The picture Chomsky paints is not a pretty one:  the U.S. populace have been made spectators rather than participants in politics; the Democrats and the Republicans represent the political interests of corporations and an economically empowered and tiny minority; successive administrations routinely support repressive regimes and punish or oust popularly elected progressive ones (either overtly or covertly); hundreds of thousands of people in Latin America and the Middle East have died directly and indirectly as a result of U.S. policy and intervention; millions more have become 'unpersons' - without self-determined political representation, suffering dislocation and vastly reduced access to food, water, energy, sanitation and health services; international free-trade policy is promoted by first world countries who have used centuries of self-subsidy and protectionism to give themselves a competitive advantage over the developing nations on whom the policy is detrimentally foisted; all this has occurred with the tacit collusion of the West's mainstream media, who are under-reporting, misrepresenting or ignoring these issues.
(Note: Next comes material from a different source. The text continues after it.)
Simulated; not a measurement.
{"formula": "ScMg2Cu", "space_group": "I4/mmm", "property": "relaxed structure and formation energy", "method": {"name": "r²SCAN", "program": "dft", "known_error": "On alloys and other crystals with few anions or none in our tests, it missed measured formation enthalpies by 0.05 eV per atom and volumes by 1.5% on average. Its competing phases and elements may have used any of our builds. Put on one zero, their energies agreed within 0.13 meV per atom in nine of ten, but about one magnetic run in fifty ended in another state."}, "notes": ["A learned potential took the relaxation's first steps, and DFT finished it. No distortion of lower symmetry was looked for, except any that an order of spins or orbitals brings, so the crystal may be unstable against one.", "The hull is built from a list of measured and predicted phases of these elements, in the same method. Most of those were relaxed by a learned potential and then loosely by DFT, which in a few left the potential's cell as it was.", "In our tests the cohesive energies of 22 transition metals missed by 0.4 eV per atom on average, and a compound carries its elements' errors in proportion.", "The states at the Fermi level are averaged over about 0.1 eV.", "A label such as Mg1 counts that element's sites, in the structure's order.", "The formation energy is relative to hcp Sc (ferromagnetic in r²SCAN, unlike the real metal; the moments lower that metal by about 40 meV per Sc atom), hcp Mg and fcc Cu.", "Our list of phases has no other structure of this formula, so none was compared."], "structure": {"cell": {"a": 4.473, "c": 15.62}, "sites": [["Sc", "4e", 0, 0, 0.1515], ["Mg", "4c", 0, 0.5, 0], ["Mg", "4e", 0, 0, 0.3532], ["Cu", "4d", 0, 0.5, 0.25]], "relaxed_in": "r²SCAN", "before_relaxation": {"source": "a calculated one from the Alexandria database", "space_group": "I4/mmm", "cell": {"a": 4.492, "c": 15.691}, "sites": [["Sc", "4e", 0, 0, 0.15], ["Mg", "4c", 0, 0.5, 0], ["Mg", "4e", 0, 0, 0.3532], ["Cu", "4d", 0, 0.5, 0.25]]}}, "values": {"formation_energy_eV_per_atom": -0.128, "energy_above_hull_meV_per_atom": 17, "cohesive_energy_eV_per_atom": 2.96, "band_gap_eV": 0.0, "states_at_fermi_level_per_eV_per_atom": 0.7, "unenhanced_sommerfeld_coefficient_mJ_per_K2_per_mol_of_atoms": 1.66, "density_g_per_cm3": 3.34, "volume_Å3_per_atom": 19.53, "magnetic_order": "none", "dimensions_of_bonding": 3, "is_polar": false, "nearest_neighbours_Å": {"Sc–Cu": 2.71, "Mg–Cu": 2.76, "Mg–Mg": 3.16}, "neighbours": {"Sc": "4 Cu at 2.71 Å and 9 Mg (1 at 3.15, 4 at 3.16 and 4 at 3.26 Å)", "Mg1": "8 Mg (4 at 3.16 and 4 at 3.20 Å) and 4 Sc at 3.26 Å [cuboctahedron]", "Mg2": "4 Cu at 2.76 Å, 5 Sc (1 at 3.15 and 4 at 3.16 Å) and 4 Mg at 3.20 Å", "Cu": "4 Sc at 2.71 Å, 4 Mg at 2.76 Å and 4 Cu at 3.16 Å"}, "lowest_mixture_of_other_formulas": [{"formula": "ScMg4Cu", "space_group": "Cmmm", "share_of_atoms": 0.643, "formation_energy_eV_per_atom": -0.1, "structure_is_by_analogy": true}, {"formula": "Sc2MgCu2", "space_group": "P4/mbm", "share_of_atoms": 0.357, "formation_energy_eV_per_atom": -0.224, "structure_is_by_analogy": true}], "energy_above_that_mixture_meV_per_atom": 17}, "notes_on_the_results": {"notes": ["The relaxed crystal is itself among the listed phases, one from Alexandria.", "No lower state came from starting with parallel or opposed spins."]}, "run_times": {"relaxation_and_ground_state": ["The learned potential PET-MAD, first guess at the structure, which DFT may not use (8 atoms): 10 s on 4 vCPUs (AMD EPYC).", "r²SCAN single point, 12 runs: from 6 s (8 atoms, 243 k-points, light settings) to 38 s (16 atoms, 128 k-points, spin-polarised, light settings) on 4 vCPUs, summing to 3.1 min.", "r²SCAN relaxation (8 atoms, 243 k-points, 7 steps): 16 s on 4 vCPUs (Intel Xeon 6975P-C).", "r²SCAN single point with band energies (8 atoms, 400 k-points, bands at 172 k-points): 30 s on 4 vCPUs (Intel Xeon Platinum 8488C).", "Together these used 16 vCPU-minutes."]}}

Let me be clear: these are my words about my interpretation of Chomsky's message, but I think I have given you the gist of it in the limited space I have chosen to devote to the matter.

Hopes and Prospects is a powerful book with plenty of mind-food; however, it is only a starting point.  The numerous footnotes provide avenues for further research, as do any of the matters raised.  The recent developments in improved self-determination and self-empowerment by certain nations in South America described by Chomsky are encouraging. If such steps can be made in that arena, they may provide a road map for the fractured and tormented Middle East. 

There were two occasions when I thought Chomsky resorted to assertion rather than to a reasoned and documented argument; however, these lapses hardly undermine the analysis and arguments presented in the rest of the book.

Certainly a book for our times, and one I highly recommend.